As Jesus explains the role of the law of God in the lives of his people, he contrasts his teaching with longstanding tradition when he uses the clause, ‘You have heard that it was said to those of old….’ It is likely that he is referring to some of the traditions followed by the Pharisees.

The sixth commandment
Tradition accepted that a murderer should face judgement, which the law also required. Yet Jesus teaches that the sixth commandment goes far deeper than physical murder. Words of anger are a breach of the sixth commandment – Jesus means sinful anger. Moreover, there are degrees of anger that could lead to degrees of punishment in the future. In the present, such anger prevents worship of God.

What should a disciple of Jesus do? His priority is to be reconciled with the person to whom he expressed anger. The reconciliation takes priority over continuing in worship of God. The implication is that worship from unreconciled persons is unacceptable by God. The follower of Jesus must rush to be reconciled with the one he has offended. Jesus uses an illustration from a courtroom to picture what will happen to the person who does not do this – he will find himself in a prison.

The seventh commandment
Again, the traditional viewpoint had limited breaking the seventh commandment to physical immorality. Jesus points out that thoughts of lust are sinful. Moreover, his followers will not be content to have sinful thoughts and will take appropriate steps to deal with them. Why? Because tolerated sinful thoughts mark those who are not converted. 

Jesus does not say that his followers would not have such thoughts, but he does say that they are not content to have them in their minds. In fact, they so oppose such thoughts that they will take radical steps to deal with them. The Saviour is not suggesting physical destruction of one’s body here. He knows that cutting off your hand would not stop sinful thoughts. 

Tolerated sinful thoughts will lead to wrong actions. Wrong looking by the eye will lead to wrong actions by the hand. The point that Jesus makes is to use your mind to ask where sinful actions lead. If persisted in, they indicate we are on the broad road.

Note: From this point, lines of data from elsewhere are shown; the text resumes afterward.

{"formula": "trigonal SrAt₂", "sg": "P-3m1", "xc": "r²SCAN+rVV10", "maximum phonon frequency [1/cm]": 145, "zone-center wavenumber ν_LO of the highest longitudinal mode [1/cm]": 145, "average phonon frequency [1/cm]": 68, "θ_D (from mean phonon frequency) [K]": 131, "width of the largest phonon bandgap [1/cm]": 35, "phonon zero-point energy E_ZP [meV per atom]": 12.7}
{"formula": "rhombohedral InSbTe₂", "sg": "R3m", "xc": "r²SCAN + spin-orbit coupling", "remark": "The undoped crystal's own electrons and holes change the coefficient by 10 μV/K or more up to 10²⁰ per cm³ at 300 K, up to 10²⁰ at 600 K and up to 10²⁰ at 900 K, and the second set's often at heavier doping and lower temperature too. Those values hang on the overlap, and on giving electrons and holes the same relaxation time. r2SCAN can close a real gap. HSE06 gives these bands no gap", "electrical conductivity per relaxation time σ/τ of the undoped material at room temperature [×10¹⁸ per Ω m s]": 14, "electrical conductivity per relaxation time σ/τ of the undoped material at 600 K [×10¹⁸ per Ω m s]": 21, "electrical conductivity per relaxation time σ/τ of the undoped material at 900 K [×10¹⁸ per Ω m s]": 30}
{"formula": "monoclinic BiInTe₃", "sg": "P2₁/m", "case": "negative charge carriers (e⁻)", "xc": "HSE06 + spin-orbit coupling", "Seebeck coefficient at 900 K and a carrier concentration of 1e+18 cm⁻³ [uV/K]": -83, "Seebeck coefficient at 900 K and a carrier concentration of 1e+19 cm⁻³ [uV/K]": -116, "Seebeck coefficient at 900 K and a carrier concentration of 1e+20 cm⁻³ [uV/K]": -137}
{"formula": "pyrochlore In₂Si₂O₇", "xc": "r²SCAN", "average on-site IFC (In) [N/m]": 272, "average on-site IFC (Si) [N/m]": 440, "average on-site IFC (O) [N/m]": 294}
Computed values

Formula	Symmetry	System	Method	Lowest optical phonon at the zone centre (negative if imaginary) [cm⁻¹]
AgNaS	P6̄m2	-	DFT-PBEsol	94.29
CdI2-type ZrTe₂	-	+3% strain applied along the [112̄0] axis	BEEF-vdW	92.63
SnHgS₂	P6₃mc	-	DFT (LDA)	15.71
SnCl4	C2/c	at 3 GPa	rVV10	50.34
First-principles data

## CdZnTe2 (Amm2)
DFT-PBEsol results
volume: 27 Å³ per atom

## NiRhF6 (P312)
DFT (r2SCAN) results
volume: 11 Å³ per atom

## Hf2Mn3Co (R-3m)
DFT-PBEsol results
volume: 13 Å³ per atom

## AlBiS (Pnma)
DFT-PBEsol results
volume: 26 Å³ per atom

## BaSrSbBr (R3m)
rev-vdW-DF2 results
volume: 40 Å³ per atom

## Hf3V4N7 (C2/m)
HISS results
volume: 10 Å³ per atom

## oP10-iron tetraboride, +1.5% biaxial strain in the (001) plane
DFT-PBEsol results
volume: 7 Å³ per atom
measured: unstrained FeB4 (Pnnm): volume 7.28 Å³/atom (diffraction)

## Cs2GeTe2 (Ibam)
PET-OMAD-S+D3(BJ) (machine-learned potential) results
volume: 42 Å³ per atom

## Si3TeO8 (C2)
MACE-MPA-0 (machine-learned potential) results
volume: 15 Å³ per atom

## ordered Hg0.2Zn0.8S0.6Se0.4 (Imm2)
Stillinger-Weber (force field) results
volume: 22 Å³ per atom

## ordered BaCaZnAs0.5P0.5Bi (Cm), at 1.5 GPa
DFT (r2SCAN) results
volume: 29 Å³ per atom

## pentavanadium octasulfide (C2/m), +0.5% biaxial strain in the (100) plane
MACE-MPA-0 (machine-learned potential) results
volume: 16 Å³ per atom

## Fe2Co2Al3Si (P4/mmm), +1% uniaxial strain along [001]
DFT-PBEsol results
volume: 11 Å³ per atom

## Pb4CdS3Se2 (R3m)
PET-MAD-S 1.6 (machine-learned potential) results
volume: 26 Å³ per atom

## ordered Ca0.5Sr0.5O2 (C2/m), at 12 GPa
DFT-PBEsol results
volume: 12 Å³ per atom

## MnAg2 (C2/m), +1.5% biaxial strain in the (010) plane
PET-OMat-S (machine-learned potential) results
volume: 17 Å³ per atom

## strontium chloride (R-3m)
r²SCAN+D3(BJ) results
volume: 30 Å³ per atom
measured: SrCl2 (Fm-3m): volume 28.30 Å³/atom (diffraction)

## Al8SiCN4S2 (Amm2), -3% uniaxial strain along [100]
DFT (r2SCAN) results
volume: 14 Å³ per atom

## Na2NiH4 (I4/mmm)
DFT (LDA) results
volume: 9 Å³ per atom

## ordered Zr0.6Ti0.4S1.4Se0.6 (P3m1)
rev-vdW-DF2 results
volume: 22 Å³ per atom

## body-centered cubic silver
DFT (LDA) results
volume: 16 Å³ per atom
measured: Ag (Fm-3m): volume 17.06 Å³/atom (diffraction)

## ordered Sn3.5Ge2.5Pb (Cm)
PET-MAD-S 1.6 (machine-learned potential) results
volume: 32 Å³ per atom

## MgMn2O3 (C2/m)
DFT (r2SCAN) results
volume: 10 Å³ per atom

## Pt3GeS4 (Pmm2)
DFT-PBEsol results
volume: 19 Å³ per atom

## CaCu4P2 (P42/mnm)
DFT (r2SCAN) results
volume: 14 Å³ per atom

## beta-germanium telluride, at 4 GPa
r²SCAN+SOC results
volume: 25 Å³ per atom
measured: GeTe (Fm-3m) at ambient pressure: volume 27.16 Å³/atom (diffraction)

## ordered ScRh2Sn0.5Ge0.5 (P4/nmm)
DFT (r2SCAN) results
volume: 16 Å³ per atom

## Ba2BiVN4 (P4mm)
DFT (r2SCAN) results
volume: 18 Å³ per atom

## TiAu4 (I4/m), -2% biaxial strain in the (001) plane
EAM (force field) results
volume: 17 Å³ per atom

## Na3OsS4 (I4/mmm)
DFT-PBEsol results
volume: 20 Å³ per atom

## C23H11F5O2S2 (P-1), at 1.5 GPa
r²SCAN+D3(BJ) results
remark: doubtful: the cell isn't fully relaxed
volume: 10 Å³ per atom
measured: C23H11F5O2S2 (P-1) at ambient pressure: volume 11.21 Å³/atom (293 K, diffraction)

## AsCl5 (P63/mmc)
MACE-MPA-0+D3(BJ) (machine-learned potential) results
volume: 27 Å³ per atom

Formula & Symmetry & Functional & Result & expt. \\
\hline
Sc5TiN6 & #12 & revTPSS & density 4.50 g/cm³; states at Fermi level 0.14 per eV per atom & - \\
CuAu6In2 (100) surface & #136 & r2SCAN & work function 4.62 eV & - \\
Fe2Co2Ge & R-3m & r2SCAN & density 8.63 g/cm³; energy above competing phases 54 meV/atom; cohesive energy 4.66 eV/atom; states at Fermi level 0.44 per eV per atom & - \\
GdCoSi & #62 & r2SCAN & shear modulus 65 GPa; Young's modulus 159 GPa & - \\
Na4CoO3 & #9 & r²SCAN+U & density 2.85 g/cm³; energy above competing phases 0 meV/atom & - \\
CaNi5 & #191 & r2SCAN & formation energy -0.08 eV per atom & - \\
Cu16Cd7SnSi8Se24S8 & #8 & r²SCANh & calculated band gap with spin-orbit coupling 1.63 eV; density 5.16 g/cm³; energy above competing phases 17 meV/atom & - \\
AlVO3 & R-3 & r²SCAN+rVV10 & density-of-states mass of the electrons 7.75 mₑ; density-of-states mass of the holes 5.97 mₑ; electrons' least distance to the next band, among the states near their edge 0.21 eV; electron mass in the lightest direction 3.72 mₑ; electron mass in the heaviest direction 16.55 mₑ; distance from the electrons' edge to the other spin's 0.00 eV & - \\
NpNi4As2 & P42/mnm & r2SCAN & density 10.41 g/cm³; energy above competing phases 14 meV/atom; cohesive energy 4.66 eV/atom; states at Fermi level 0.74 per eV per atom & - \\
monoclinic GeP & - & r²SCAN+rVV10 & volume 21.4 Å³ per atom & volume = 20.75 Å³/atom (90 K, diffraction) \\
matlockite-type BaIF & P4/nmm & r2SCAN & shear modulus 16 GPa; Young's modulus 40 GPa & - \\
Mn2RhSe4 & #12 & HSE06 & calculated band gap 0.00 eV & - \\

Computed values

Calculations on Ca2Pd6As (C2/m) with r²SCAN yield a single-crystal elastic constant C11 of 156 GPa, a single-crystal elastic constant C12 of 79.3 GPa, a single-crystal elastic constant C13 of 95.7 GPa, a single-crystal elastic constant C22 of 172 GPa, a single-crystal elastic constant C23 of 96.1 GPa and a single-crystal elastic constant C33 of 147 GPa.
With r2SCAN+U, we obtain for MnTi(PO4)2 (R3) a single-crystal elastic constant C11 of 205 GPa, a single-crystal elastic constant C12 of 85.2 GPa, a single-crystal elastic constant C13 of 80.5 GPa, a single-crystal elastic constant C33 of 185 GPa, a single-crystal elastic constant C44 of 49.2 GPa and a single-crystal elastic constant C14 of -2.4 GPa.
Calculations on C26H30Cl2F2N4O2Pd (P-1) with r2SCAN+rVV10 yield a single-crystal elastic constant C11 of 14.8 GPa, a single-crystal elastic constant C12 of 7.6 GPa, a single-crystal elastic constant C13 of 8.3 GPa, a single-crystal elastic constant C22 of 29.8 GPa, a single-crystal elastic constant C23 of 9.2 GPa and a single-crystal elastic constant C33 of 32.9 GPa.
With r²SCAN, we obtain for SrLaMg2 (P4/mmm) a single-crystal elastic constant C11 of 61.2 GPa, a single-crystal elastic constant C12 of 0.2 GPa, a single-crystal elastic constant C13 of 20.4 GPa, a single-crystal elastic constant C33 of 35.8 GPa, a single-crystal elastic constant C44 of 27.7 GPa and a single-crystal elastic constant C66 of 11.0 GPa.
Task: estimate the DFT-r2SCAN result for Y11In6Ge4 (space group I4/mmm).
Answer: mean net atomic charge of Y from Bader analysis 1.56 e, mean net atomic charge of In from Bader analysis -1.38 e and mean net atomic charge of Ge from Bader analysis -2.20 e

Q: What does DFT-r2SCAN give for Y2Pd2In (space group C2/c)?
A: The mean net atomic charge of Y from Bader analysis is 1.64 e, the mean net atomic charge of Pd from Bader analysis is -1.34 e and the mean net atomic charge of In from Bader analysis is -0.60 e.

Task: estimate the r2SCAN+rVV10 result for LaIrIn2Bi (space group P4/mmm).
Answer: mean net atomic charge of La from Bader analysis 1.51 e, mean net atomic charge of Ir from Bader analysis -1.44 e, mean net atomic charge of In from Bader analysis 0.46 e and mean net atomic charge of Bi from Bader analysis -0.98 e

Q: What does r2SCAN+rVV10 give for Pb2SbI (space group R-3m)?
A: The mean net atomic charge of Pb from Bader analysis is 0.65 e, the mean net atomic charge of Sb from Bader analysis is -0.74 e and the mean net atomic charge of I from Bader analysis is -0.57 e.

Task: estimate the DFT-r2SCAN result for BaAg2GeAs (space group I4mm).
Answer: mean net atomic charge of Ba from Bader analysis 1.31 e, mean net atomic charge of Ag from Bader analysis -0.12 e, mean net atomic charge of Ge from Bader analysis -0.25 e and mean net atomic charge of As from Bader analysis -0.82 e

Q: What does r2SCAN+rVV10 give for Ba8Rh2F (space group C2/m)?
A: The mean net atomic charge of Ba from Bader analysis is 0.59 e, the mean net atomic charge of Rh from Bader analysis is -1.90 e and the mean net atomic charge of F from Bader analysis is -0.92 e.

Q: What does DFT-r2SCAN give for Sc8RhIn3 (space group P6_3mc)?
A: The mean net atomic charge of Sc from Bader analysis is 1.33 e, the mean net atomic charge of Rh from Bader analysis is -3.44 e and the mean net atomic charge of In from Bader analysis is -2.40 e.

Task: estimate the DFT-r2SCAN result for LaB2C (space group Pbam).
Answer: mean net atomic charge of La from Bader analysis 1.50 e, mean net atomic charge of B from Bader analysis 0.47 e and mean net atomic charge of C from Bader analysis -2.45 e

DFT results

NbMoMn4AlSn (P4/mmm), double counting: fixed, bands: r2scan, kelvin: 600 by r2SCAN+DMFT at 600 K with a fixed double counting -> magnetic ions' share of the states at the poorer edge of the gap by DMFT, taken as 0 if there is no gap or a wide band sets it 0.00 %
orthorhombic yttrium chromium germanide Y6CrGe (Pmc2_1, No. 26) by r2SCAN -> largest atomic moment 3.85 μB, magnetisation 0.13 T, size of the spin polarisation at Fermi level 35 %, lead of parallel spins over the best other order 21 meV per magnetic atom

Within r²SCAN, Ca$_4$BiPO (I4mm) is found to have a compression modulus of 53 GPa.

Calculated properties

* Br1 Cl3 Co1 Cu1 [No. 1]: r2SCAN magnetic moment per atom 0.7 Bohr magnetons per atom
* C2 Co2 Cr1 Fe3 Y2 [No. 69]: PBEsol formation energy -0.1 eV atom⁻¹
* Ti-Ag-Zn-In compound TiAgZnIn [No. 99], (110) slab, 6.3 Å slab: HSE06 electronic density of states near the Fermi level (within about 0.2 eV) 0.615 states/eV per atom
* CaZrO3 [I4/mcm]: rigid-ion Morse (force field) V/N 13 Å³ per atom [observed: CaZrO3 (Pm-3m): volume 12.99 Å³/atom (diffraction)]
First-principles data

PET-OMat-S (machine-learned potential) predicts that Ni3CoSi4 (Pm) has a volume per atom of 12.0 Å3/atom.
r2SCAN meta-GGA predicts that an isolated sheet of Sn2SeTe (+1% biaxial strain in its plane) (remark: doubtful: the k-points may have missed a band edge, or a crossing of bands) has an ionization potential (IP) of 4.47 eV.
DFT-LDA gives spinel CdAl2O4 (Fd-3m) (+1.6% uniaxial strain along [001], other dimensions held) (remark: doubtful) a direction-averaged hole mass mh (harmonic mean) of 0.964 mₑ.
SevenNet-l3i5 (machine-learned potential) gives Cd2MgSSe2 (I-4m2) a bulk modulus B0 of 48 GPa.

When In2AlN3 (space group P-3m1, no. 164) is calculated with DFT-PBEsol, the elastic stiffness c33 is 422.9 GPa, the elastic stiffness c44 is 111.3 GPa, the Poisson's ratio (Hill) is 0.257, the aggregate compressional wave velocity VP is 6.945 km/s, the shear sound speed (polycrystalline) is 3.973 km/s and the elastic Debye temperature θD is 588.5 K.
When TiMoN (space group I41md, no. 109) is calculated with DFT-PBEsol, the elastic stiffness c33 is 160.9 GPa, the elastic stiffness c44 is 90.78 GPa, the orientationally averaged unscreened plasma frequency is 3.175 eV, the Drude plasma frequency for light polarized in the basal plane is 3.534 eV, the unscreened plasma frequency along c is 2.296 eV and the product of resistivity and electron mean free path, averaged over directions is 12.51 10⁻¹⁶ Ω m².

{"compound": "NiZn", "system": "(110) film, about 12 Å thick, with Mn for the outermost Zn", "method": "PBE", "remark": "doubtful", "electronic DOS in a window of about ±0.2 eV centered on the Fermi energy [states/eV per atom]": 0.513}
{"compound": "bcc Fe", "space_group": "Im-3m", "system": "(110) surface, 5.9 Å film", "method": "PBE", "electronic DOS in a window of about ±0.2 eV centered on the Fermi energy [states/eV per atom]": 1.003, "electron spin polarization in an energy window around E_F [%]": -40.86, "largest on-site spin moment [μ_B]": 2.672}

DFT results

HfH2S2 in C2/m by DFT-r2SCAN (remark: doubtful) -> orientationally averaged effective hole mass (harmonic average) 0.402 m_e
orthorhombic MnFePt2Ni4 in Pmm2, orthorhombic, -1.6% isotropic strain within the (001) plane by DFT-PBEsol -> total magnetic moment per atom 1.19 Bohr magnetons per atom
rhombohedral hexabromodisilane in R-3, rhombohedral by HSE06+BSE -> ground-state direct-exciton binding energy 1.740 eV, energy of the lowest optically active exciton 3.694 eV, refractive index at 589 nm including excitonic effects 1.888
tetragonal CoAu7 in I4/mmm, tetragonal by PBEsol+DMFT -> max. long-lived d moment (PM state) 1.909 μ_B, largest instantaneous d-shell magnetic moment 1.980 μ_B
monoclinic CrCo2Te4 in C2/m, monoclinic by DFT-PBEsol -> total magnetic moment per atom 0.48 Bohr magnetons per atom
Hf2TlC MAX phase, under uniaxial strain of +1.5% in the [0001] direction by DFT-r2SCAN -> lattice parameter a 3.321 Å, lattice parameter c 14.95 Å, calculated density 13.34 g/cc, mean NN distance 2.493 Å, distance from hafnium to the closest atom in its first coordination shell 2.267 Å, longest Hf–neighbour distance in the first coordination sphere 2.267 Å [lab value: unstrained Hf2TlC (Cr2AlC type (H-phase), P63/mmc): a = 3.32, c = 14.63 Å; unstrained Hf2TlC (M2AX (211 MAX phase), P63/mmc): density 13.65 g/cm³ (theoretical density from lattice parameters)]
tetragonal CuAuLi8 in I4_1/a, tetragonal by DFT-r2SCAN -> volume 16.0 Å³ per atom
hexagonal Lu3O8 in P-62m, hexagonal, in the U3O8 lattice by PBEsol+SOC -> density of states within about 0.4 eV of the Fermi energy 1.653 states/eV per atom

DFT results

The recoil ejection of F from the surface of clean TiN(100) surface after addition of 16.8 F/nm² (6.123 eV primary knock-on atom F in the topmost position, 1 F–Ti bond to the slab, directed along the normal toward vacuum, 0.71 nm² cell, 0 K, one simulation) was studied in r²SCAN molecular dynamics (remark: the fragment may still share charge with the slab where its flight was stopped), where its sphere-integrated magnetic moment on the F after 7.14 fs equals 0.00 μB, its sphere-integrated magnetic moment on the F after 15.72 fs equals 0.00 μB, its sphere-integrated magnetic moment on the F after 24.42 fs equals 0.00 μB, its sphere-integrated magnetic moment on the F after 36.8 fs equals 0.35 μB and its sphere-integrated magnetic moment on the F after 50.74 fs equals 0.47 μB.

Calculated properties

When SnCdCl6 in R-3 is calculated with TM, the atomic volume is 24.2 Å³/atom.

Experiment gives GaAgO2 (R-3m) a band gap of 2.38 eV (α, delafossite). We ran RS-DDH on alpha-GaAgO2 and found that its calculated band-gap energy is 2.22 eV.

We ran SevenNet-l3i5 (machine-learned potential) on ordered Ga0.2Al0.8N in I4/m and found that its elastic stiffness constant C44 is 245.0 GPa, its isotropic Poisson ratio (VRH) is 0.247, its longitudinal wave speed c_L in a polycrystal is 9.878 km/s, its shear sound speed (polycrystalline) is 5.728 km/s and its θ_D^el is 921.9 K.

We ran PET-MAD-S 1.6 (machine-learned potential) on Ga4N3As in P3m1 (+3% uniaxial strain along [1-100]) and found that its lowest optical phonon frequency at Γ (imaginary shown as negative) is 66.41 cm⁻¹.

We ran PBE0 on GaInB3P5 in Cm and found that its calculated band-gap energy is 1.49 eV.

When In6NP2As3 in P3m1 (+1% equibiaxial strain in (0001)) is calculated with PET-OMAD-S (machine-learned potential) (remark: without LO-TO splitting), the highest-frequency Γ mode without LO–TO splitting is 501 cm⁻¹.

We ran GGA-PBEsol on AlZnLu in Imma (keeping the LaZnAl lattice) and found that its room-temperature resistivity is 27.1 micro-ohm cm.

We ran HSE06 on CaSrBa2S4 in P2/m and found that its calculated lowest direct bandgap is 3.163 eV.

When Cu2RhIr in P4mm is calculated with PBEsol+DMFT, the largest lasting magnetic moment of any d shell in the paramagnetic regime is 0.118 μB, the highest instantaneous on-site magnetic moment of the d electrons is 1.257 μB and the mass enhancement factor is 1.071.

When GaNiRuZr in F-43m is calculated with GGA-PBEsol, the bulk modulus is 188 GPa.

We ran PET-OMAD-S+D3(BJ) (machine-learned potential) on rhombohedral KNbO3 in R3m (+1.5% uniaxial strain along [1-100]) and found that its ΔE vs. the undeformed cell is 1.263 meV atom⁻¹ and its tension-positive uniaxial stress is 2.100 GPa.

When NiRuY2 in P4/mmm is calculated with GGA-PBEsol, the room-temperature resistivity is 11.4 micro-ohm cm.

Connected to immoral behaviour was the practice of easy divorce. The Bible allows divorce for two reasons – immorality and desertion. However, it was traditionally acceptable for a man to divorce his wife for no other reason apart from wanting to replace her. The outcome was that there were numerous wrong relationships. Jesus makes it clear that his followers will not engage in such an immoral practice, which is based on selfishness and cruelty.

The next issue that Jesus mentions is misuse of oaths. He is not forbidding making promises to God. Rather he is rebuking those who imagined that if they replaced God’s name with something else, such as heaven, or earth, or Jerusalem, or something to do with themselves, then they were free of the responsibility of keeping oaths. In contrast, his followers would use straightforward speech.